Reading calms and relaxes me and gives me a much needed mental break. And it satisfies my lifelong passion for learning. Each January I pick a topic of study that I dive into deeply for a period of months. History is my preferred genre, so my investigation usually centers on an historic figure, event, or period in time. Last year I studied John Adams; the year before, Thomas Jefferson. Other figures have included Louisa May Alcott, Amelia Earhart, and Margaret Fuller. One year I read all of Willa Cather's books. Another year I read as much of Thoreau as I could muster. Sometimes it's a place. This year I plan to visit Italy from my arm chair. As for me, I am a printed book fan. No e-readers for me; I still like to hold a book in my hands.
I hope you will cozy up this month with your own book list. You can even get out and enjoy reading with others! There are many opportunities for students and parents to participate in book clubs in our schools. Your school's website will have details. The Wentworth Library is also close by and it would be a shame to drive past without stopping this winter.
Last, don't forget to visit the Little Free Libraries that can be found in front of many of our schools.

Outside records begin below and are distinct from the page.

TcRb$_2$I$_6$ (Fm$\bar{3}$m) / ML-r²SCAN+rVV10 shifted to the HSE06 gap / ideal solar conversion efficiency of a 0.5 micron thick PV cell without phonon-assisted absorption 19.5 %
Ce2OBr3 (C2/m) / ML-r²SCAN+rVV10 shifted to the HSE06 gap / ideal solar conversion efficiency of a 0.5 micron thick PV cell without phonon-assisted absorption 26.6 %
Mn$_2$NaCs$_3$Cl$_8$ (P$\bar{3}$m1) / ML-r²SCAN+U+rVV10 shifted to the HSE06 gap / ideal solar conversion efficiency of a 0.5 micron thick PV cell without phonon-assisted absorption 0.1 %
Cs$_2$NaMnC$_6$N$_6$ (P2$_1$/c) / ML-r²SCAN shifted to the HSE06 gap / ideal solar conversion efficiency of a 0.5 micron thick PV cell without phonon-assisted absorption 1.2 %
MnSbAlTe$_4$ (I$\bar{4}$) / ML-r²SCAN+rVV10 shifted to the HSE06 gap / ideal solar conversion efficiency of a 0.5 micron thick PV cell without phonon-assisted absorption 22.5 %
Bi$_3$S$_2$F$_5$ (Pnma) / ML-r²SCAN shifted to the HSE06 gap / ideal solar conversion efficiency of a 0.5 micron thick PV cell without phonon-assisted absorption 2.5 %
Ga$_4$Y$_2$Ba$_6$O$_{15}$ (P2/c) / ML-r²SCAN shifted to the HSE06 gap / ideal solar conversion efficiency of a 0.5 micron thick PV cell without phonon-assisted absorption 0.0 %
Tl2Ca(CO3)2 (R-3m) / ML-r²SCAN+rVV10 shifted to the HSE06 gap / ideal solar conversion efficiency of a 0.5 micron thick PV cell without phonon-assisted absorption 0.0 %
Cu$_2$PbCs$_2$Cl$_6$ (C2/m) / ML-r²SCAN shifted to the HSE06 gap+SOC / ideal solar conversion efficiency of a 0.5 micron thick PV cell without phonon-assisted absorption 4.6 %
RbIF$_8$ (P4/nmm) / ML-r²SCAN shifted to the HSE06 gap / ideal solar conversion efficiency of a 0.5 micron thick PV cell without phonon-assisted absorption 0.0 %
RbH$_2$MnCl$_8$ (P$\bar{1}$) / ML-r²SCAN+U+rVV10 shifted to the HSE06 gap / ideal solar conversion efficiency of a 0.5 micron thick PV cell without phonon-assisted absorption 23.9 %
Mo$_3$K$_2$Se$_4$ (Pm$\bar{3}$m) / ML-r²SCAN shifted to the HSE06 gap / ideal solar conversion efficiency of a 0.5 micron thick PV cell without phonon-assisted absorption 23.1 %
Sb4S5Cl2 (P-1) / ML-r²SCAN shifted to the HSE06 gap+SOC / ideal solar conversion efficiency of a 0.5 micron thick PV cell without phonon-assisted absorption 16.8 %
NpBa$_2$O$_5$ (C2/c) / ML-r²SCAN shifted to the HSE06 gap / ideal solar conversion efficiency of a 0.5 micron thick PV cell without phonon-assisted absorption 0.0 %
LiBaLuS3 (I-4) / ML-r²SCAN shifted to the HSE06 gap / ideal solar conversion efficiency of a 0.5 micron thick PV cell without phonon-assisted absorption 1.3 %
Mg4Ir2N2OF6 (P-1) / ML-r²SCAN+rVV10 shifted to the HSE06 gap / ideal solar conversion efficiency of a 0.5 micron thick PV cell without phonon-assisted absorption 6.8 %
C22H34CoN2O20Mg (P-1) / ML-r²SCAN+U+rVV10 shifted to the HSE06 gap / ideal solar conversion efficiency of a 0.5 micron thick PV cell without phonon-assisted absorption 0.2 %
RbMgAuTe2 (Cmme) / ML-r²SCAN+rVV10 shifted to the HSE06 gap / ideal solar conversion efficiency of a 0.5 micron thick PV cell without phonon-assisted absorption 4.9 %
C$_{18}$H$_{16}$N$_4$O$_2$S (P1) / ML-r²SCAN+rVV10 shifted to the HSE06 gap / ideal solar conversion efficiency of a 0.5 micron thick PV cell without phonon-assisted absorption 0.9 %
In$_4$PoSe$_4$S (P2$_1$) / ML-r²SCAN shifted to the HSE06 gap+SOC / ideal solar conversion efficiency of a 0.5 micron thick PV cell without phonon-assisted absorption 28.5 %
CoFe$_2$Pa$_2$Ge$_3$O$_{12}$ (P1) / ML-r²SCAN shifted to the HSE06 gap / ideal solar conversion efficiency of a 0.5 micron thick PV cell without phonon-assisted absorption 5.5 %
La$_3$Ac$_3$Si$_4$Se$_{16}$Br$_2$ (C2/c) / ML-r²SCAN shifted to the HSE06 gap / ideal solar conversion efficiency of a 0.5 micron thick PV cell without phonon-assisted absorption 3.3 %
C$_{14}$H$_{11}$N$_2$NdO$_{11}$ (P$\bar{1}$) / ML-r²SCAN+rVV10 shifted to the HSE06 gap / ideal solar conversion efficiency of a 0.5 micron thick PV cell without phonon-assisted absorption 0.2 %
Ag$_3$Cu$_2$Hf$_2$YS$_8$ (P2$_1$/m) / ML-r²SCAN shifted to the HSE06 gap / ideal solar conversion efficiency of a 0.5 micron thick PV cell without phonon-assisted absorption 16.9 %
FrK$_2$Sb$_3$Cu$_2$ (R$\bar{3}$m) / ML-r²SCAN shifted to the HSE06 gap+SOC / ideal solar conversion efficiency of a 0.5 micron thick PV cell without phonon-assisted absorption 21.8 %
Li2CeNd2Se6 (P1) / ML-r²SCAN shifted to the HSE06 gap / ideal solar conversion efficiency of a 0.5 micron thick PV cell without phonon-assisted absorption 22.7 %
N7H8BBrO3 (P-1) / ML-r²SCAN+rVV10 shifted to the HSE06 gap / ideal solar conversion efficiency of a 0.5 micron thick PV cell without phonon-assisted absorption 0.1 %
RhNaCs$_2$F$_6$ (Fm$\bar{3}$m) / ML-r²SCAN shifted to the HSE06 gap / ideal solar conversion efficiency of a 0.5 micron thick PV cell without phonon-assisted absorption 0.0 %
ReK$_3$SeO$_8$ (R3m) / ML-r²SCAN shifted to the HSE06 gap / ideal solar conversion efficiency of a 0.5 micron thick PV cell without phonon-assisted absorption 0.0 %
Mg$_2$Th$_2$LaSbO$_{10}$ (P$\bar{3}$m1) / ML-r²SCAN+U shifted to the HSE06 gap / ideal solar conversion efficiency of a 0.5 micron thick PV cell without phonon-assisted absorption 0.0 %
Fr2CaLaCl7 (Pna21) / ML-r²SCAN+rVV10 shifted to the HSE06 gap / ideal solar conversion efficiency of a 0.5 micron thick PV cell without phonon-assisted absorption 0.0 %
CaLi$_{11}$Rb$_{14}$F$_{41}$ (P$\bar{1}$) / ML-r²SCAN shifted to the HSE06 gap / ideal solar conversion efficiency of a 0.5 micron thick PV cell without phonon-assisted absorption 1.5 %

{"compound": "Y9Ti5V10", "space_group": "I4/mcm, #140", "system": "interchange of one Y atom and one V atom, charge: 0", "method": "ML-DFT-r2SCAN", "site-exchange energy for two neighboring atoms [eV]": 1.17}
{"compound": "Y7LaO12", "space_group": "C2/c, #15", "system": "interchange of one La atom and one Y atom, charge: 0", "method": "ML-DFT-r2SCAN", "site-exchange energy for two neighboring atoms [eV]": -0.04}
{"compound": "BaCa2Pd2Pt7", "space_group": "R-3m, #166", "system": "interchange of one Pd atom and one Pt atom, charge: 0", "method": "ML-DFT-r2SCAN", "site-exchange energy for two neighboring atoms [eV]": 0.28}
{"compound": "La3Mn2Ta3O14", "space_group": "R-3m", "system": "La and Mn on each other's sites, charge: 0", "method": "ML-r2SCAN+U", "site-exchange energy for two neighboring atoms [eV]": 0.78}
{"compound": "Zn3Ga", "space_group": "I4/mmm, #139", "system": "interchange of one Ga atom and one Zn atom, charge: 0", "method": "ML-DFT-r2SCAN", "site-exchange energy for two neighboring atoms [eV]": 0.07}
{"compound": "C9H11O3N", "space_group": "P1, #1", "system": "interchange of one H atom and one O atom, charge: 0", "method": "ML-r2SCAN+rVV10", "site-exchange energy for two neighboring atoms [eV]": 1.17}
{"compound": "Gd2ZrP7Ir3Pd2", "space_group": "P-31m, #162", "system": "interchange of one Ir atom and one P atom, charge: 0", "method": "ML-DFT-r2SCAN", "site-exchange energy for two neighboring atoms [eV]": 2.39}
{"compound": "TiV2O7", "space_group": "Pa-3", "system": "Ti and V on each other's sites, charge: 0", "method": "ML-DFT-r2SCAN", "site-exchange energy for two neighboring atoms [eV]": 1.49}
{"compound": "Sc3Zn4Ga2", "space_group": "C2/m, #12", "system": "interchange of one Ga atom and one Sc atom, charge: 0", "method": "ML-DFT-r2SCAN", "site-exchange energy for two neighboring atoms [eV]": 2.27}
{"compound": "Hf6Pd7Ga16", "space_group": "Fm-3m, #225", "system": "interchange of one Ga atom and one Pd atom, charge: 0", "method": "ML-DFT-r2SCAN", "site-exchange energy for two neighboring atoms [eV]": 0.63}
{"compound": "NiNbO4", "space_group": "C2/m, #12", "system": "interchange of one Ni atom and one Nb atom, charge: 0", "method": "ML-r2SCAN+U", "site-exchange energy for two neighboring atoms [eV]": 1.09}
{"compound": "Zr2Fe4Si5", "space_group": "R-3m", "system": "Fe and Zr on each other's sites, charge: 0", "method": "ML-DFT-r2SCAN", "site-exchange energy for two neighboring atoms [eV]": 2.81}
{"compound": "La15Ni8O32", "space_group": "Cm, #8", "system": "interchange of one Ni atom and one La atom, charge: 0", "method": "ML-r2SCAN+U", "site-exchange energy for two neighboring atoms [eV]": 3.43}
{"compound": "CaMg2N2", "space_group": "P-3m1, #164", "system": "interchange of one Mg atom and one Ca atom, charge: 0", "method": "ML-DFT-r2SCAN", "site-exchange energy for two neighboring atoms [eV]": 2.20}
{"compound": "In4Ga3AgTe2S9", "space_group": "I-4, #82", "system": "interchange of one In atom and one Ga atom, charge: 0", "method": "ML-r2SCAN+rVV10", "site-exchange energy for two neighboring atoms [eV]": 0.11}
{"compound": "SrZnBi2", "space_group": "I4/mmm, #139", "system": "interchange of one Bi atom and one Zn atom, charge: 0", "method": "ML-r2SCAN+rVV10", "site-exchange energy for two neighboring atoms [eV]": 2.24}
{"compound": "AgInO2", "space_group": "R-3m", "system": "Ag and In on each other's sites, charge: 0", "method": "ML-DFT-r2SCAN", "site-exchange energy for two neighboring atoms [eV]": 3.99}
{"compound": "KGaF4", "space_group": "C2/c", "system": "Ga and K on each other's sites, charge: 0", "method": "ML-DFT-r2SCAN", "site-exchange energy for two neighboring atoms [eV]": 3.77}
{"compound": "La2MnO2Se2", "space_group": "Cmc21, #36", "system": "interchange of one Se atom and one Mn atom, charge: 0", "method": "ML-DFT-r2SCAN", "site-exchange energy for two neighboring atoms [eV]": 5.13}
{"compound": "Be2As2O7", "space_group": "Cmmm, #65", "system": "interchange of one Be atom and one As atom, charge: 0", "method": "ML-DFT-r2SCAN", "site-exchange energy for two neighboring atoms [eV]": 2.14}
{"compound": "In2Ga2AsP3", "space_group": "C2, #5", "system": "interchange of one Ga atom and one As atom, charge: 0", "method": "ML-r2SCAN+rVV10", "site-exchange energy for two neighboring atoms [eV]": 2.08}
{"compound": "Zr3BSe3", "space_group": "P21/m, #11", "system": "interchange of one Zr atom and one Se atom, charge: 0", "method": "ML-DFT-r2SCAN", "site-exchange energy for two neighboring atoms [eV]": 6.93}
{"compound": "YCu2ScO2Se2", "space_group": "Pnma", "system": "Cu and Sc on each other's sites, charge: 0", "method": "ML-DFT-r2SCAN", "site-exchange energy for two neighboring atoms [eV]": 3.06}
{"compound": "Ag2Sc2TiSe6", "space_group": "P-31m", "system": "Sc and Ti on each other's sites, charge: 0", "method": "ML-DFT-r2SCAN", "site-exchange energy for two neighboring atoms [eV]": 0.19}
{"compound": "VNi2Ag3W7", "space_group": "P3m1, #156", "system": "interchange of one Ag atom and one Ni atom, charge: 0", "method": "ML-DFT-r2SCAN", "site-exchange energy for two neighboring atoms [eV]": 0.16}
{"compound": "Na3MgTaO5", "space_group": "P-1, #2", "system": "interchange of one Ta atom and one Na atom, charge: 0", "method": "ML-DFT-r2SCAN", "site-exchange energy for two neighboring atoms [eV]": 2.84}
{"compound": "Ga12O17S", "space_group": "Cm, #8", "system": "interchange of one Ga atom and one S atom, charge: 0", "method": "ML-DFT-r2SCAN", "site-exchange energy for two neighboring atoms [eV]": 5.61}
{"compound": "MgZnS2", "space_group": "P3m1", "system": "Zn and Mg on each other's sites, charge: 0", "method": "ML-DFT-r2SCAN", "site-exchange energy for two neighboring atoms [eV]": -0.10}
{"compound": "NaW2SbO8", "space_group": "P-1, #2", "system": "interchange of one W atom and one Sb atom, charge: 0", "method": "ML-DFT-r2SCAN", "site-exchange energy for two neighboring atoms [eV]": 3.19}
{"compound": "ZnPtCrO3", "space_group": "P-43m, #215", "system": "interchange of one Cr atom and one Zn atom, charge: 0", "method": "ML-r2SCAN+U", "site-exchange energy for two neighboring atoms [eV]": 1.54}
{"compound": "ReMnGe2", "space_group": "P21/c, #14", "system": "interchange of one Re atom and one Ge atom, charge: 0", "method": "ML-DFT-r2SCAN", "site-exchange energy for two neighboring atoms [eV]": 2.37}
{"compound": "Pd2NiSe", "space_group": "Pnma, #62", "system": "interchange of one Se atom and one Ni atom, charge: 0", "method": "ML-r2SCAN+rVV10", "site-exchange energy for two neighboring atoms [eV]": 2.20}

These are part of the Little Free Libraries movement, now 20,000 free libraries strong worldwide that began just down the road in Hudson, Wisconsin. In 2009 a man built a small lending library in honor of his mother and the rest is, as they say, history.
One of these little libraries popped up this fall on Warrior Drive where high school students park their cars. I smiled. It reminded me of the story of a couple whose backyard was being used as a short-cut for students walking to school. Rather than put up a "keep off the grass" sign, they put out a bench so they could talk to students when they walked to and from school. Now that's class.